What brought me back here? A lot of days have gone by and blogging was not part of my life anymore. Today, with the start of my Christmas vacation, realizing all the stuff that's happening and has been happening with my life, after all that, I just remembered my blog. I sat down with the computer and decided that I would read my blog posts -- all of it, from the very beginning. By doing that, I learned a lot about who I was years ago. A lot of things happened so quickly I already forgot how I was when I was 16 years old. I just turned 19 last November, and I'm *this* close to finishing college, and my perspective of life has changed. That is reflected by my more recent posts where I wrote about those times I always complained about a different feeling, a different self, that I could observe within me. Those were things about myself I forgot and only remembered now because I decided to read my blog from the very beginning.

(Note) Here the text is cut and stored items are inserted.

Estimates, from a fitted model

Table. ML-estimated Debye characteristic temperature [K].
Ca3Fe30Cr6Nb6Pb2: 400
YGe2Pd4: 250
O4RhBa2: 350
Nb5Si2Ga: 460
Sr2Co2Sb2OF2: 250
SmOs2: 230
hexagonal Ru0.6Pt0.4 (P6_3/mmc): 410
Ru0.26Rh0.74: 500
Ca5Ga2Sb2H6O16: 460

With that, I learned that I should never stop blogging. Sometimes I couldn't think of what to blog and I reason that I just couldn't think of an interesting topic to write about. Now I don't feel like I should be thinking of an interesting topic to write about at all. I will be writing because I want to write, and sometimes what I write is interesting to other people, and so people will be reading what they want to read. This blog is a lot about myself. Moments of my life at my age right now will be very different to the kind of life when I get older, and these are moments that I will surely miss in the future. When I turn 30 or 40, I can go back to my blog and learn about these things about myself that I could've already forgotten at that point. By writing these images of my present now, I could bring back faded photographs of my life in the future. That's why I should always find time to write, and I reckon all of us should. I don't want to stop blogging and rid myself of an awesome experience just because I'm too occupied or I worry that the things I write wouldn't be interesting enough to other people.
And so, with this blog, I go back to this adventure that is Oliver's life. You can join me.
kudos to writers, writing their lives.